I think I’m enjoying Proust more than I am Karenina.
But why this obsession with ranking things, Adam? Just get on with life already. Aye, aye. I’m glad to have read it and can see what all the fuss is about. And I’ll read it again someday, anyway.
The thought occurs that if any novel proves the quote from Auden that I gave yesterday (on boredom being required in great works of art) then it certainly is Anna Karenina, though. Not that there were particularly boring bits in it – more that it was suffused with many moments of minimal interest.
My mind is suddenly reminded of Tolstoy’s attack on Shakespeare, and Orwell’s subsequent analysis of it. I always find it interesting, when writers are interviewed and so on, that – and perhaps I only notice this because I know the psychology of a writer better than any other profession – they often have disparaging things to say about other writings that aren’t their own. Genre writers will rail against Literature, while Literature will rail against genre. People who write short books will be convinced of the unappealing nature of long books, and so on.

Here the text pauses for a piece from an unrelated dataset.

methods with dispersion agree on the sign, and span 0.25 eV, or 26% of r²SCAN+rVV10's value."}], "notes": ["HSE06-D3(BJ)'s values are less sure, since the program warned of saddle 1, saddle 2 and the path's end (dispersion reference change)."], "states": [{"state": "the path's start", "is": "a minimum", "energy_eV": -0.77, "lengths_Å": {"H126–C128": 3.12, "Ru127–O118": 3.64, "O118–H126": 0.96, "Ru127–C128": 2.3, "Ru127–C129": 2.32, "Ru127–C130": 2.31, "Ru127–C131": 2.29, "Ru127–C132": 2.29}, "bonded_neighbours_Å": {"O118": "H126 0.96, Zr98 2.05", "H126": "O118 0.96", "Ru127": "8 C at 1.82 to 2.32", "C128": "H133 1.08, C132 1.41, C129 1.43, Ru127 2.30", "C129": "H134 1.08, C130 1.42, C128 1.43, Ru127 2.32", "C130": "H135 1.08, C129 1.42, C131 1.43, Ru127 2.31", "C131": "H136 1.08, C132 1.43, C130 1.43, Ru127 2.29", "C132": "H137 1.08, C128 1.41, C131 1.43, Ru127 2.29"}, "bader_charges_e": {"O118": -1.22, "H126": 0.53, "Ru127": 0.88, "C128": -0.11, "C129": -0.1, "C130": -0.1, "C131": -0.13, "C132": -0.1, "sum over the atoms from the gas": 0.0}, "gap_eV": {"r²SCAN+rVV10": 3.95, "HSE06-D3(BJ)": 4.8}, "dipole_e_Å": 0.38, "other_bonds_since_the_reactants": "Zr105–O146 formed, and Zr105–O118 parted"}, {"state": "saddle 1", "is": "a saddle", "energy_eV": -0.24, "lengths_Å": {"H126–C128": 2.14, "Ru127–O118": 2.54, "O118–H126": 0.96, "Ru127–C128": 2.85, "Ru127–C129": 2.59, "Ru127–C130": 2.33, "Ru127–C131": 2.34, "Ru127–C132": 2.68}, "angles_deg": {"O118–H126–C128": 131, "Ru127–C128–H126": 66, "H126–O118–Ru127": 95, "C128–Ru127–O118": 64, "C129–Ru127–O118": 83, "C130–Ru127–O118": 114, "C131–Ru127–O118": 109, "C132–Ru127–O118": 77}, "imaginary_wavenumber_per_cm": 67, "bonded_neighbours_Å": {"O118": "H126 0.96, Zr98 2.08", "H126": "O118 0.96", "Ru127": "C147 1.80, C145 1.82, C139 2.11, C130 2.33, C131 2.34", "C128": "H133 1.08, C132 1.40, C129 1.42", "C129": "H134 1.08, C130 1.41, C128 1.42", "C130": "H135 1.08, C129 1.41, C131 1.43, Ru127 2.33", "C131": "H136 1.08, C132 1.43, C130 1.43, Ru127 2.34", "C132": "H137 1.08, C128 1.40, C131 1.43"}, "bader_charges_e": {"O118": -1.23, "H126": 0.55, "Ru127": 0.95, "C128": -0.09, "C129": -0.1, "C130": -0.12, "C131": -0.16, "C132": -0.08}, "gap_eV": 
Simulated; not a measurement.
{"step": "SiHCl3* → SiHCl2* + Cl*", "face": "Mo(111)", "about": "Part of a network of reactions for the thermal atomic layer deposition of Mo on itself. The slab was cut from the crystal at rev-vdW-DF2's lattice (a = 3.149 Å), and is 9.7 Å thick, with its lowest 50% of atoms held. In rev-vdW-DF2 its surface energy is 8% above that of the lowest face that was tried, (110). In rev-vdW-DF2's tests of this slab with Cl, CO and an adatom, a finer k-mesh than the energies' moved an energy of adsorption by up to 0.03 eV (1.5%), a wider cell (where the site was the same) by 0.010 eV (0.6%), and more held layers by 0.06 eV (3.7%), where the percentages are of those energies' mean size.", "method": "Plane-wave PAW DFT in our DFT code. rev-vdW-DF2 made the structures and vibrations, from starts that learned potentials proposed, and r²SCAN+rVV10, optB88-vdW and RPBE are single points on those structures. optB88-vdW is close kin to rev-vdW-DF2, so their agreement shows little, and RPBE has no dispersion, so it binds large fragments too weakly. A star marks what is adsorbed. Each fragment is alone in its cell on a clean face, where a film that grows is crowded and rough. Energies are electronic, with no zero-point energy unless they say so. The slab is Mo84, with its lowest 42 atoms held, in a cell of 1.20 nm² by 27.5 Å, with a dipole correction. Its k-mesh is 2×2 shifted for structures and 3×3 shifted for energies, which are extrapolated from a Gaussian smearing of 0.2 eV. Each energy had a search for lower electronic states. rev-vdW-DF2's also tested for a magnet, and the other methods have spin only where it found one. Reactants and products are each at their lowest found, and apart, from runs that aren't among those timed here. For a metal complex that any cycle doses, a whole silane, H2, O2, O3 and N2O, that is only among the forms in which it lands from the gas. Free molecules and solids were relaxed in rev-vdW-DF2 too, in cells and meshes of their own, and each method has one cutoff for them and the slab. Atoms count as bonded within 1.22 times the sum of their covalent radii plus 0.1 Å, and hollows of different stacking aren't told apart.", "search": "The learned potential PET-MAD began 18 scans and 40 guesses with the bonds half made, and refined the lowest, which it also tried at 24 other places. Another learned potential climbed from 32 copies of the lowest tops. DFT tried 2 of the lowest paths, and a lower one may exist. Moves between sites and conformers are taken to be faster than the step. One calculator jumped between all these structures, which is the likely cause of any warning on its trajectory's energy.", "known_errors": ["Against 15 barriers of small molecules on Ru, Rh, Ir and NiAl, derived from measurements (three are those of functionals that match molecular beams, one of them RPBE), the mean absolute error was 0.41 eV (46% of the mean size) in rev-vdW-DF2, 0.50 (55%) in r²SCAN+rVV10, 0.35 (39%) in optB88-vdW and 0.16 (18%) in RPBE. On average rev-vdW-DF2 put the 7 from the gas 0.56 eV (77%) too low, the 5 splittings on the surface 0.29 eV (31%) too low and the 3 recombinations 0.28 eV (22%) too high. In rev-vdW-DF2, 29 differences between them of over 0.2 eV (0.87 on average) were 58% off, and 86% had the right sign. So rev-vdW-DF2 missed our pass mark (0.2 eV and 25%, with differences under 50% off and 85% right in sign). RPBE met it. Trends between faces are barely tested. No measured case had a halogen, a precursor or a large ligand, or was on Mo or a silicide.", "A random 162 steps were searched again on PET-MAD alone, about three times as hard and from another seed. In rev-vdW-DF2 its top was over 0.1 eV lower (about 14% of a typical barrier) in 24, and that much higher in 11. Only 10 of the lower ones were converged saddles that lead to the products, and those were at most 0.5 eV lower.", "As a test of the program alone, VASP made r²SCAN+rVV10 single points on the same structures for 83 steps of smaller fragments without spin. Its barriers differed from our DFT code's by a mean 0.003 eV (0.5% of their mean size), and by at most 0.01."], "outcome": "The top is a saddle that was converged on DFT's forces, with a negative curvature along its mode. DFT relaxations from its two sides gave the structures before and after it. The saddle's mode hardly changes the reacting Si–Cl distance, so it's mainly another motion, such as a turn, a slide or an approach to the slab.", "top_above_the_reactants_eV": {"rev-vdW-DF2": 0.2, "r²SCAN+rVV10": 0.19, "optB88-vdW": 0.18, "RPBE": 0.3, "range": "0.12 eV, 55% of their mean size (0.02 eV without RPBE)"}, "top_above_the_free_molecule_eV": {"rev-vdW-DF2": -0.52, "r²SCAN+rVV10": -0.64, "optB88-vdW": -0.59, "RPBE": 0.49, "range": "1.13 eV, 202% of their mean size (0.12 eV without RPBE)", "signs": "differ"}, "reaction_energy_eV": {"rev-vdW-DF2": -2.89, "r²SCAN+rVV10": -3.17, "optB88-vdW": -2.82, "RPBE": -2.65, "range": "0.52 eV, 18% of their mean size (0.35 eV without RPBE)", "signs": "agree"}, "rates": {"about": "By transition-state theory, at kT/h over the highest in free energy of the top and the two sides, with no tunnelling, diffusion or count of equivalent paths. Where two fragments meet, a constant is per site, and is to be multiplied by both coverages. The adsorbate's atoms vibrate harmonically on a rigid slab, with imaginary modes and those under 50 cm⁻¹ raised to that, which understates the entropy of what is loosely bound.", "°C": [200, 300, 400], "forward": {"rev-vdW-DF2_zero_point_change_to_the_top_eV": 0.02, "rev-vdW-DF2_prefactor_over_the_top_at_300_°C_per_s": "2.8e+12", "log10_rate_constant_per_s": {"rev-vdW-DF2": [10.1, 10.5, 10.8], "r²SCAN+rVV10": [10.2, 10.6, 10.9], "optB88-vdW": [10.3, 10.7, 10.9], "RPBE": [9.0, 9.6, 10.0], "range": [1.3, 1.1, 0.9], "range_without_RPBE": [0.2, 0.2, 0.1]}}, "backward": {"rev-vdW-DF2_zero_point_change_to_the_top_eV": 0.03, "rev-vdW-DF2_prefactor_over_the_top_at_300_°C_per_s": "8.1e+12", "log10_rate_constant_per_s": {"rev-vdW-DF2": [-20.3, -14.5, -10.4], "r²SCAN+rVV10": [-23.3, -16.9, -12.5], "optB88-vdW": [-19.5, -13.8, -9.8], "RPBE": [-18.9, -13.3, -9.4], "range": [4.4, 3.6, 3.1], "range_without_RPBE": [3.8, 3.1, 2.7]}}, "from_the_gas": {"about": "Of an ideal gas that is trapped at every collision, and then either leaves or takes this step, on 15 sites a nm².", "collisions_per_site_and_s_at_10_Pa": [6900.0, 6300.0, 5800.0], "log10_chance_per_collision": {"rev-vdW-DF2": [0.0, -0.1, -0.2], "r²SCAN+rVV10": [0.0, 0.0, 0.0], "optB88-vdW": [0.0, 0.0, -0.1], "RPBE": [-9.1, -8.0, -7.2], "range": [9.1, 8.0, 7.2], "range_without_RPBE": [0.0, 0.1, 0.2]}}}, "in_rev-vdW-DF2": {"apart": {"SiHCl3*": "Cl to 1 Mo (×2)", "Cl*": "Cl to 3 Mo", "SiHCl2*": "Cl to 1 Mo (×2); Si to 4 Mo; H to 1 Mo"}, "along_the_path": {"before": {"eV_against_the_top_on_the_structures_mesh": -0.07, "parting_Si2–Cl5_Å": 2.07, "bonded": "Cl to 1 Mo (×3)"}, "top": {"eV_against_the_top_on_the_structures_mesh": 0.0, "parting_Si2–Cl5_Å": 2.1, "bonded": "Cl to 1 Mo (×3)"}, "after": {"eV_against_the_top_on_the_structures_mesh": -2.64, "parting_Si2–Cl5_Å": 3.62, "bonded": "Cl to 1 Mo (×3); Si to 3 Mo"}}, "at_the_top": {"bonds_to_the_slab_Å": {"Cl1–Mo(s)": [2.73], "Cl4–Mo(s)": [2.73], "Cl5–Mo(s)": [2.73]}, "own_bonds_Å": {"Cl1–Si2": 2.1, "Si2–H3": 1.48, "Si2–Cl4": 2.1, "Si2–Cl5": 2.1}, "bader_charge_e": -0.25, "bader_charges_e": {"Cl1": -0.75, "Si2": 2.62, "H3": -0.61, "Cl4": -0.75, "Cl5": -0.75}, "work_function_eV": {"clean": 4.27, "with_it": 3.72}, "d_band_centre_of_the_bonded_atoms_when_clean_eV": -0.09, "largest_move_of_a_slab_atom_Å": 0.03, "wavenumbers_cm-1": "192i 18 18 21 96 97 109 115 116 306 490 491 756 758 2185", "structure_Å": "Cl1 0.00 0.00 2.67; Si2 -0.29 2.03 3.12; H3 -0.28 2.02 4.60; Cl4 -2.19 2.79 2.68; Cl5 1.32 3.30 2.67; Mo(s) 0.59 -0.39 0.03; Mo(s) -2.78 2.54 0.03; Mo(s) 1.44 4.00 0.03"}}, "notes": ["SiHCl3* is taken as it lands from the gas, with no full bond from its Si to the slab. A form with one may be much lower, and may be the one in which it lands on another face.", "In RPBE the reactant lies above the free molecule at this structure, so that method's rates here mean little."], "doubts": ["Some of these results are doubtful; see the notes after them."], "notes_on_the_results": {"doubts": ["On PET-MAD the molecule broke as it landed in 76 of 112 tries, so it probably also has a faster way to split than this one."]}, "run_times": ["a search for a fragment's poses with the learned potential PET-MAD (89 atoms): 613 s on 16 vCPUs (AMD EPYC).", "a search for a step's saddles with the learned potential PET-MAD (89 atoms): 1,569 s on 16 vCPUs (AMD EPYC).", "rev-vdW-DF2 search for a saddle and its ends in our DFT code, with the learned potential PET-MAD choosing the steps, 2 runs (89 atoms): 718 to 843 s each on 16 vCPUs (AMD EPYC).", "rev-vdW-DF2 relaxation of a slab in our DFT code (84 atoms): 71 s on 16 vCPUs (Intel Xeon).", "rev-vdW-DF2 single point on a slab in our DFT code, with a search for lower electronic states, 3 runs (84 to 89 atoms): 73 to 1,667 s each on 16 vCPUs (AMD EPYC, Intel Xeon).", "r²SCAN+rVV10 single point on a slab in our DFT code, with a search for lower electronic states, 2 runs (84 to 89 atoms): 220 to 333 s each on 16 vCPUs (AMD EPYC).", "optB88-vdW single point on a slab in our DFT code, with a search for lower electronic states, 2 runs (84 to 89 atoms): 70 to 73 s each on 16 vCPUs (AMD EPYC).", "RPBE single point on a slab in our DFT code, with a search for lower electronic states, 2 runs (84 to 89 atoms): 80 to 85 s each on 16 vCPUs (AMD EPYC).", "searches for saddles and their ends with a learned potential, and not DFT (89 atoms): 19 s on one shared H100.", "rev-vdW-DF2 force constants of an adsorbate by finite differences in our DFT code (89 atoms): 939 s on 16 vCPUs (Intel Xeon)."]}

Not that everyone does this, of course. But it’s so simple to see why it happens, because these writers, having chosen – or having been forced to by their skills/talents/dispositions to write the way they do – need to convince themselves that their way is the best, and if they can convince others of it, then that reinforces their own views.
Orwell was more of the mind, in Tolstoy’s particular case, from memory, that it was to do with his life choices, rather than his literature, that set him up not like Shakespeare. But does it come as no surprise that one of the highest exponents of realism should not like the heightened nature of Shakespeare’s verse? Or something like that. (I thought I had something more intelligent to say about Shakespeare/Tolstoy – apparently not.)

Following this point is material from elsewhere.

-0.86, "optB88-vdW": -0.74, "RPBE": -0.82}}, {"step": "ScAl2(s) + Al* → Al3Sc(s)", "times": "11/3", "reaction_energy_eV": {"rev-vdW-DF2": -0.48, "r²SCAN+rVV10": -0.39, "optB88-vdW": -0.41, "RPBE": -0.42}}]}, {"dose": "H2", "sum": "1/3 Sc(cyclo[CCHCHCHCH])(Cp)* + 1/3 cyclo[CCCHCHCH]* + 15/2 H2(g) + 14 Cl* → 1/3 ScCl3* + CpH(g) + 13 HCl(g)", "steps": [{"step": "H2(g) → H2*", "times": "15/2", "rev-vdW-DF2": [-0.28, 0.0, 5.8, 5.7, 5.7], "r²SCAN+rVV10": [-0.3, 0.0, 5.8, 5.7, 5.7], "optB88-vdW": [-0.27, 0.0, 5.8, 5.7, 5.7], "RPBE": [-0.09, 0.0, 4.9, 5.0, 5.1]}, {"step": "H2* → 2 H*", "times": "15/2", "note": "Its top is the highest of several saddles.", "rev-vdW-DF2": [-0.59, 0.46, 8.2, 8.9, 9.3], "r²SCAN+rVV10": [-0.71, 0.43, 8.6, 9.2, 9.6], "optB88-vdW": [-0.6, 0.5, 7.8, 8.5, 9.1], "RPBE": [-0.52, 0.52, 7.7, 8.4, 8.9], "bonds_at_the_saddle": "H–H 1.01 Å", "log10_prefactor": 12.9}, {"step": "cyclo[CCCHCHCH]* + H* → cyclo[CCHCHCHCH]*", "times": "1/3", "rev-vdW-DF2": [0.12, 1.4, -1.3, 1.3, 3.1], "r²SCAN+rVV10": [0.16, 1.47, -2.1, 0.6, 2.5], "optB88-vdW": [0.16, 1.46, -1.9, 0.8, 2.7], "RPBE": [-0.02, 1.35, -0.8, 1.7, 3.4], "bonds_at_the_saddle": "C–H 1.64 Å", "log10_prefactor": 13.6}, {"step": "Cl* + H* → HCl*", "times": "13", "note": "Its top isn't a converged saddle, but is held where a learned potential's was.", "rev-vdW-DF2": [1.82, 1.82, -5.1, -1.6, 0.8], "r²SCAN+rVV10": [1.91, 1.91, -6.1, -2.5, 0.1], "optB88-vdW": [1.87, 1.87, -5.7, -2.1, 0.4], "RPBE": [1.61, 1.61, -2.9, 0.2, 2.4], "log10_prefactor": 14.3}, {"step": "HCl* → HCl(g)", "times": "13", "rev-vdW-DF2": [0.36, 0.36, 10.0, 10.6, 10.9], "r²SCAN+rVV10": [0.39, 0.39, 9.7, 10.3, 10.7], "optB88-vdW": [0.38, 0.38, 9.8, 10.4, 10.8], "RPBE": [0.02, 0.02, 13.0, 13.1, 13.1], "log10_prefactor": 13.7}, {"step": "Sc(cyclo[CCHCHCHCH])(Cp)* + H* → ScCp2*", "rev-vdW-DF2": [0.42, 1.24, 0.2, 2.5, 4.1], "r²SCAN+rVV10": [0.52, 1.33, -0.6, 1.8, 3.5], "optB88-vdW": [0.43, 1.29, -0.3, 2.1, 3.7], "RPBE": [0.29, 1.22, 0.5, 2.7, 4.3], "bonds_at_the_saddle": "C–H 1.35 Å", "log10_prefactor": 13.5}, {"step": "ScCp2* → Sc(Cp)* + (Cp)*", "rev-vdW-DF2": [-0.07, 0.57, 6.9, 8.0, 8.7], "r²SCAN+rVV10": [-0.07, 0.66, 5.9, 7.2, 8.1], "optB88-vdW": [-0.05, 0.58, 6.8, 7.9, 8.7], "RPBE": [-0.24, 0.45, 8.2, 9.0, 9.6], "bonds_at_the_saddle": "Sc–C 4.16 Å", "log10_prefactor": 13.0}, {"step": "Sc(Cp)* → Sc(cyclo[CCHCHCHCH])* + H*", "times": "1/3", "values": "as above"}, {"step": "Sc(cyclo[CCHCHCHCH])* → Sc* + cyclo[CCHCHCHCH]*", "times": "1/3", "values": "as above"}, {"step": "Sc(Cp)* + cyclo[CCHCHCHCH]* → Sc(cyclo[CCHCHCHCH])(Cp)*", "times": "2/3", "values": "as above"}, {"step": "(Cp)* + H* → CpH*", "rev-vdW-DF2": [0.85, 1.19, 0.2, 2.4, 3.9], "r²SCAN+rVV10": [0.86, 1.19, 0.2, 2.4, 3.9], "optB88-vdW": [0.89, 1.27, -0.6, 1.7, 3.3], "RPBE": [0.85, 1.27, -0.6, 1.7, 3.3], "bonds_at_the_saddle": "C–H 1.44 Å", "log10_prefactor": 12.8}, {"step": "CpH* → CpH(g)", "rev-vdW-DF2": [1.23, 1.23, 5.1, 7.3, 8.8], "r²SCAN+rVV10": [1.31, 1.31, 4.3, 6.6, 8.2], "optB88-vdW": [1.2, 1.2, 5.5, 7.6, 9.0], "RPBE": [0.12, 0.12, 13.0, 13.1, 13.1], "log10_prefactor": 18.2}, {"step": "Sc* + Cl* → ScCl*", "times": "1/3", "rev-vdW-DF2": [-0.99, 0.0, 12.4, 12.4, 12.4], "r²SCAN+rVV10": [-1.09, 0.02, 12.2, 12.3, 12.3], "optB88-vdW": [-1.01, 0.0, 12.5, 12.4, 12.4], "RPBE": [-1.07, 0.0, 12.5, 12.5, 12.5], "bonds_at_the_saddle": "Sc–Cl 4.44 Å", "log10_prefactor": 12.4}, {"step": "ScCl* + Cl* → ScCl2*", "times": "1/3", "rev-vdW-DF2": [-0.86, 0.0, 12.4, 12.4, 12.4], "r²SCAN+rVV10": [-0.91, 0.02, 12.2, 12.2, 12.2], "optB88-vdW": [-0.89, 0.0, 12.5, 12.5, 12.4], "RPBE": [-0.91, 0.0, 12.5, 12.5, 12.5], "bonds_at_the_saddle": "Sc–Cl 3.76 Å", "log10_prefactor": 12.4}, {"step": "ScCl2* + Cl* → ScCl3*", "times": "1/3", "rev-vdW-DF2": [-0.65, 0.05, 11.9, 12.0, 12.1], "r²SCAN+rVV10": [-0.67, 0.07, 11.7, 11.9, 12.0], "optB88-vdW": [-0.69, 0.03, 12.1, 12.2, 12.2], "RPBE": [-0.68, 0.02, 12.2, 12.2, 12.3], "bonds_at_the_saddle": "Sc–Cl 3.60 Å", "log10_prefactor": 12.4}]}]}, "competing_reactions": {"fastest_steps_of_each_reactant_and_ligand": {"Sc(Me-amd)Cp2*": [{"step": "Sc(Me-amd)Cp2* → Sc(Me-amd)(Cp)* + (Cp)*", "values": "as above"}, {"step": "Sc(Me-amd)Cp2* → ScCp2* + Me-amd*", "note": "Its top isn't a converged saddle, but is held where a learned potential's was.", "rev-vdW-DF2": [-0.49, 0.24, 10.0, 10.4, 10.7], "r²SCAN+rVV10": [-0.51, 0.33, 9.0, 9.6, 10.0], "optB88-vdW": [-0.44, 0.25, 9.9, 10.3, 10.6], "RPBE": [0.57, 1.12, 0.7, 2.7, 4.1], "log10_prefactor": 12.5}, {"step": "Sc(Me-amd)Cp2* → Sc(Me-amd)Cp2(g)", "rev-vdW-DF2": [1.25, 1.25, 6.7, 8.8, 10.3], "r²SCAN+rVV10": [1.29, 1.29, 6.3, 8.5, 10.0], "optB88-vdW": [1.32, 1.32, 6.1, 8.3, 9.9], "RPBE": [-0.13, 0.0, 13.0, 13.1, 13.1], "log10_prefactor": 19.9}], "AlCl3*": [{"step": "AlCl3* → AlCl2* + Cl*", "values": "as above"}, {"step": "AlCl3* → AlCl3(g)", "rev-vdW-DF2": [1.8, 1.8, -2.6, 0.6, 2.8], "r²SCAN+rVV10": [1.85, 1.85, -3.1, 0.1, 2.4], "optB88-vdW": [1.84, 1.84, -3.0, 0.2, 2.5], "RPBE": [0.9, 0.9, 7.0, 8.5, 9.5], "log10_prefactor": 16.4}], "H2*": [{"step": "H2* → H2(g)", "values": "as above"}, {"step": "H2* → 2 H*", "values": "as above"}], "Me-amd*": [{"step": "Me-amd* → CH3CNCH3* + CH3N*", "rev-vdW-DF2": [-0.94, 0.32, 9.5, 10.0, 10.4], "r²SCAN+rVV10": [-1.03, 0.29, 9.8, 10.3, 10.7], "optB88-vdW": [-0.98, 0.33, 9.4, 9.9, 10.4], "RPBE": [-1.03, 0.35, 9.2, 9.8, 10.2], "bonds_at_the_saddle": "N–C 1.80 Å", "log10_prefactor": 12.9}, {"step": "Me-amd* → CH3NC(CH3)NCH2* + H*", "rev-vdW-DF2": [-0.08, 1.02, 3.5, 5.1, 6.3], "r²SCAN+rVV10": [-0.15, 1.08, 2.8, 4.6, 5.8], "optB88-vdW": [-0.05, 1.05, 3.2, 4.8, 6.0], "RPBE": [-0.25, 1.16, 2.0, 3.9,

And so, having finished Anna Karenina, I breezed through Casino Royale, and now, after having read that too, I think I will buy all the James Bond books. It’s been a long, long time since I’ve read a thriller, I think. At least a few years. (The Graham Greene novel I read this year would be the closest I’ve come.)

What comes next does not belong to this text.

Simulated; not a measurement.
{"formula": "Na3AgU2Se6", "space_group": "C2/m", "property": "Bader charges", "method": {"name": "r²SCAN+rVV10, with Bader's analysis of the density", "program": "our DFT code", "known_error": "In our tests on over 100 crystals, our DFT code's and VASP's mean charges of an element differed by 0.01 e in the median, and by about 0.3 e at most, in perchlorates, where our DFT code's match a calculation with all the electrons."}, "notes": ["A Bader charge is not an oxidation state: in a salt it's usually smaller, and in an alloy it also counts how the atoms share the space.", "Our own script averages the atoms' charges, and gives any maximum of the density on a bond between two like atoms of a non-metal or metalloid to those atoms.", "Electrons between the atoms, as in an electride, count as an atom's unless the density has a maximum there.", "The values leave out spin–orbit coupling.", "The remaining notes are on the crystal's structure and ground state.", "A partly filled 5f shell has several states in r²SCAN, and a calculation can end in one that is up to 0.1 eV per atom above the lowest, with another gap and another ranking of the magnetic orders.", "The ground state's moments on uranium are the spins alone, without the orbital moments that spin–orbit coupling brings. The real moments on uranium, and their order, may be quite different, or they may vanish.", "r²SCAN puts the filled 5f levels of uranium too high and the empty ones too low, which can close a gap, and then makes its magnetic order unreliable.", "The ground state's two gaps alone don't show whether spin–orbit coupling has inverted the bands.", "r²SCAN+rVV10 can give a metal moments that are too large, or that the real one lacks, and can choose the wrong order."], "caution": "The crystal's structure or ground state is in some doubt; see the notes after the results.", "structure": {"cell": {"a": 7.126, "b": 12.321, "c": 7.261, "beta": 109.07}, "sites": [["Na", "2a", 0, 0, 0], ["Na", "4g", 0, 0.3397, 0], ["Ag", "2d", 0, 0.5, 0.5], ["U", "4h", 0, 0.1675, 0.5], ["Se", "4i", 0.2321, 0, 0.7344], ["Se", "8j", 0.2483, 0.1729, 0.2652]], "relaxed_in": "r²SCAN+rVV10", "starting_structure": "a calculated one from the Alexandria database"}, "values": {"mean_charges_e": {"Na": 0.86, "Ag": 0.42, "U": 1.96, "Se": -1.15}, "mean_basin_volumes_Å3": {"Na": 9.5, "Ag": 20.8, "U": 20.6, "Se": 35.2}}, "ground_state": {"method": "r²SCAN+rVV10", "program": "our DFT code", "energy_above_hull_meV_per_atom": 2, "magnetic_order": "ferromagnetic", "kind_of_order_is_decided_in_this_method": false}, "notes_on_the_results": {"notes": ["The remaining notes are on the crystal's structure and ground state.", "The magnetic order is undecided, since the lowest states are too close to rank with confidence.", "The ground state's bands, in r²SCAN+rVV10, touch or overlap only slightly, and that functional can close a real gap."]}, "run_times": {"this_property": ["Our DFT code, r²SCAN+rVV10 single point with Bader charges (12 atoms, 288 k-points, spin-polarised): 2.2 min on 16 vCPUs (Intel Xeon)."]}}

Actually, I tell a lie – I think I read the latest Dan Brown this year. Bugger. Or not. Why should I not like the fact that I’ve read a thriller in recent memory? My snobbery towards them only stems from my own wish to write something more long-lasting – this does not mean I can’t enjoy them for what they are. Casino Royale wasn’t the best thing I’ve read – the plot left a bit to be desired at some points, I think, but it certainly convinced me to read more. The part where Bond loses a fortune on the baccarat game was particularly suspenseful, I found – surprisingly suspenseful, actually.
Anyway, I started reading Cloud Atlas tonight and am convinced it will be amazing from the first scene.
And…I think that’s it for tonight. I’m always left with a feeling of incompleteness when I write a long blog post, when I try to delve into my thoughts and pull out something I wasn’t aware that I thought. There’s an urge to keep going on. Squeeze that extra bit of toothpaste out of the tube. (There was just an ad for toothpaste on the TV – so no mystery where that analogy came from.) But stop I must. A bit like life, really.